**Goal of the exercise**
Once the line with "SOGGA run on" is found in the entries below, print it and each following line exactly, stopping after the line with "hybrid DFT (HSE06) run on MgPtSn"; print nothing else.

(Stored items)
####

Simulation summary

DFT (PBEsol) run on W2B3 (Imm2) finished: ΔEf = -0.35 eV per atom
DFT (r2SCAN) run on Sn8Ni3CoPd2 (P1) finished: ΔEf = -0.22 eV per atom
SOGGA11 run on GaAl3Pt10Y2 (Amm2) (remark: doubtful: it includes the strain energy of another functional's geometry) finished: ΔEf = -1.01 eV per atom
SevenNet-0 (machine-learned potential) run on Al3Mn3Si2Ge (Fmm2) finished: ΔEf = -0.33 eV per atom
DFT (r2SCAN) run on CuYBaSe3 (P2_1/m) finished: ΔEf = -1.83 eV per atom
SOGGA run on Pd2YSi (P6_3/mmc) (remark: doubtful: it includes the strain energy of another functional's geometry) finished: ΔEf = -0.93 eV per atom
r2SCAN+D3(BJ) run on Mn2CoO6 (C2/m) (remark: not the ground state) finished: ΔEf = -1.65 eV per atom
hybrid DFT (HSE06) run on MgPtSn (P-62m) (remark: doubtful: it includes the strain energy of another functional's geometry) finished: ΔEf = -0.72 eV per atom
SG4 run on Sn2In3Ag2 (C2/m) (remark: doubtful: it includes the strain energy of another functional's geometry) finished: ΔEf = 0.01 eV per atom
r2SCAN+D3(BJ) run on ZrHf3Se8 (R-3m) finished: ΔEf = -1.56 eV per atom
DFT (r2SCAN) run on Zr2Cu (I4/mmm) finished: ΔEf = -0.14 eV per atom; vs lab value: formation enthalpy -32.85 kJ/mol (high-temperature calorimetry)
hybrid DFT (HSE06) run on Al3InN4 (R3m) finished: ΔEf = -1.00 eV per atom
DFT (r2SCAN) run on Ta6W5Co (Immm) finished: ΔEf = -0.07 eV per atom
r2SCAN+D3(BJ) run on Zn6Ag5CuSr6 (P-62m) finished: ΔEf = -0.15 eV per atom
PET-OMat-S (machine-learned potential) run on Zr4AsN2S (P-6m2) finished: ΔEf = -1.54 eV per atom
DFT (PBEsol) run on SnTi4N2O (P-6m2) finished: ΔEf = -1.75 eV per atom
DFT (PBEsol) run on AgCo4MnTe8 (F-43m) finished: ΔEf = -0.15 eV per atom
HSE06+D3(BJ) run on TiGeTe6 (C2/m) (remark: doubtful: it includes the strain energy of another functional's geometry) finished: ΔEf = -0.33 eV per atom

####

**Task output**
SOGGA run on Pd2YSi (P6_3/mmc) (remark: doubtful: it includes the strain energy of another functional's geometry) finished: ΔEf = -0.93 eV per atom
r2SCAN+D3(BJ) run on Mn2CoO6 (C2/m) (remark: not the ground state) finished: ΔEf = -1.65 eV per atom
hybrid DFT (HSE06) run on MgPtSn (P-62m) (remark: doubtful: it includes the strain energy of another functional's geometry) finished: ΔEf = -0.72 eV per atom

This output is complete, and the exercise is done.